Posted 29 September 2015. PMN Crop News.
Overwhelmed By Soybean Seed Options?
Four tips for choosing the best varieties for your farm
Source: United Soybean Board Press Release. www.unitedsoybean.org
Chesterfield, Missouri (September 15, 2015)--Harvest may seem like it’s in the distant future when you’re surrounded by green fields, but it’s never too early to start thinking about the 2016 growing season and selecting next year’s seeds.
You’ve probably already received numerous seed catalogs or been browsing varieties online. Narrowing down hundreds of available varieties to just a handful can be a daunting task. Here are four things to look for to help you get started:
1. Know what works for your farm
Your farm is unique, and nobody knows it better than you. Your fields have specific soil types, fertility levels, pest susceptibility and crop histories. You know which varieties you’ve used in the past that have worked well and which didn’t. Keep these factors in mind when making seed decisions.

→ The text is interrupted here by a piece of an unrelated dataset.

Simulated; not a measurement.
{"material": "amorphous As₁₂Ge₆Te₅₀.₈Se₃₁.₂", "family": "chalcogenide glasses", "design": {"Ge": 6, "As": 12, "Sb": 0, "Si": 0, "Ga": 0, "chalcogens": {"Te": 62, "Se": 38}}, "nominal_atomic_percent": {"As": 12, "Ge": 6, "Te": 50.84, "Se": 31.16}, "method": "A learned potential (a NEP fitted to r²SCAN-D3) cooled 16 melts of about 400 atoms from 1400 K at 0.5 K/ps in LAMMPS. The melts were cooled under 0.1 GPa, which was then released. The densities and neighbours are the potential's, at 300 K, over the 16 that stayed amorphous. The mean coordination counts an atom's neighbours, which lie within 1.18 times the sum of the covalent radii. The neighbours are counted in the same way. The rest are means over small cells, which the potential quenched faster. r²SCAN-D3 in the DFT code relaxed the atoms without spin, in a cell whose volume the potential had set, and HSE06 was run on the result. A gap lies between a cell's highest filled and lowest empty levels at Γ. The gap without tail states leaves about four orbitals per hundred atoms out of each band. The formation energy is from the elements' crystals, with no correction. The quench is many orders of magnitude faster than any real melt's, and the glass has no hydrogen or pores, so a deposited film may be denser or lighter. This composition may crystallise or unmix when it is really melted. In tests r²SCAN-D3 lowered the potential's resting cells by 20 to 75 meV/atom, so the potential's structures are approximate.", "check_against_measurements": {"summary": "This method's density was compared with 44 bulk chalcogenide glasses. It was 5% low on average and 12% low at worst, and a change between any two was off by 4.4% (root mean square). Between like glasses of one series it did no better than keeping the volume of an atom constant. The error follows the composition, for a reason that is unchecked. Ge–As–Se glasses with at most 25% Ge and at least 60% Se were 6 to 10% too light and GeS₂ 12%, while selenides with 33 to 40% Ge were within 2%, glasses with Ga within about 3%, and tellurides 0 to 5% too light. The number density is the same quantity over the known mean mass, so it has the same errors. No deposited film was compared, and nor was any gap, formation energy or coordination number.", "properties": {"density": {"bar": "met", "least_change_taken_as_resolved": "13%"}, "number density": {"bar": "met", "least_change_taken_as_resolved": "13%"}}}, "density_g_per_cm3": {"mean": 5.046, "standard_error": 0.006}, "atoms_per_nm3": {"mean": 29.549, "standard_error": 0.038}, "mean_coordination": {"mean": 2.353, "standard_error": 0.006}, "formation_energy_ev_per_atom": {"mean": 0.043, "standard_error": 0.003}, "r2scan_gap_ev": {"mean": 0.56, "standard_error": 0.106}, "r2scan_gap_without_tail_states_ev": {"mean": 1.102, "standard_error": 0.017}, "hse06_gap_ev": {"mean": 0.849, "standard_error": 0.155}, "hse06_gap_without_tail_states_ev": {"mean": 1.496, "standard_error": 0.021}, "each_glass_density_g_per_cm3": [5.102, 5.022, 5.045, 5.068, 5.021, 5.04, 5.038, 5.054, 5.014, 5.099, 5.031, 5.019, 5.044, 5.04, 5.056, 5.034], "neighbours": {"As": {"As": {"number": 0.096, "distance_angstrom": 2.549}, "Ge": {"number": 0.013, "distance_angstrom": 2.513}, "Se": {"number": 2.081, "distance_angstrom": 2.435}, "Te": {"number": 0.816, "distance_angstrom": 2.684}}, "Ge": {"As": {"number": 0.026, "distance_angstrom": 2.513}, "Ge": {"number": 0.01, "distance_angstrom": 2.443}, "Se": {"number": 3.31, "distance_angstrom": 2.391}, "Te": {"number": 0.654, "distance_angstrom": 2.621}}, "Se": {"As": {"number": 0.801, "distance_angstrom": 2.435}, "Ge": {"number": 0.637, "distance_angstrom": 2.391}, "Se": {"number": 0.038, "distance_angstrom": 2.388}, "Te": {"number": 0.541, "distance_angstrom": 2.616}}, "Te": {"As": {"number": 0.193, "distance_angstrom": 2.684}, "Ge": {"number": 0.077, "distance_angstrom": 2.621}, "Se": {"number": 0.331, "distance_angstrom": 2.616}, "Te": {"number": 1.609, "distance_angstrom": 2.858}}}, "small_cells": {"asked": 6, "relaxed": 6, "with_hse06": 6, "whose_relaxation_ended_early": 0, "with_crystalline_order": 0}, "run_times": ["a learned potential's quench at 0.5 K/ps in LAMMPS, 4 melts to a run, 4 runs (398 to 401 atoms): 5,544 to 5,718 s each on 4 vCPUs (AMD EPYC).", "a learned potential's quench of 6 small cells in LAMMPS (81 atoms): 272 s on 4 vCPUs (AMD EPYC).", "r²SCAN-D3 relaxation, 6 runs (81 to 83 atoms): 279 to 557 s each on 16 vCPUs (AMD EPYC, Intel Xeon).", "r²SCAN-D3 single point, 6 runs (81 to 83 atoms): 13 to 54 s each on 16 vCPUs (AMD EPYC, Intel Xeon).", "HSE06 single point, 6 runs (81 to 83 atoms): 34 to 136 s each on 16 vCPUs (AMD EPYC, Intel Xeon)."]}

Kyle Bridgeforth, a farmer from Tanner, Alabama, keeps yield records of every variety he plants.
“We largely base our decisions on our personal records of yield performance and the local experiment station’s yield report,” says Bridgeforth. “Yield history and yield potential are some of the most influential factors we look at.”
Quint Pottinger, who farms in New Haven, Kentucky, takes a different approach with his variety research by working with his seed dealers to plant test plots.
“It’s a hassle,” says Pottinger. “A plot we put in this year, 12 varieties in one plot, took six hours to plant. But, I’m going to have good data for the varieties I choose to put in next year or the year after that, because we took the time to plant a test plot.”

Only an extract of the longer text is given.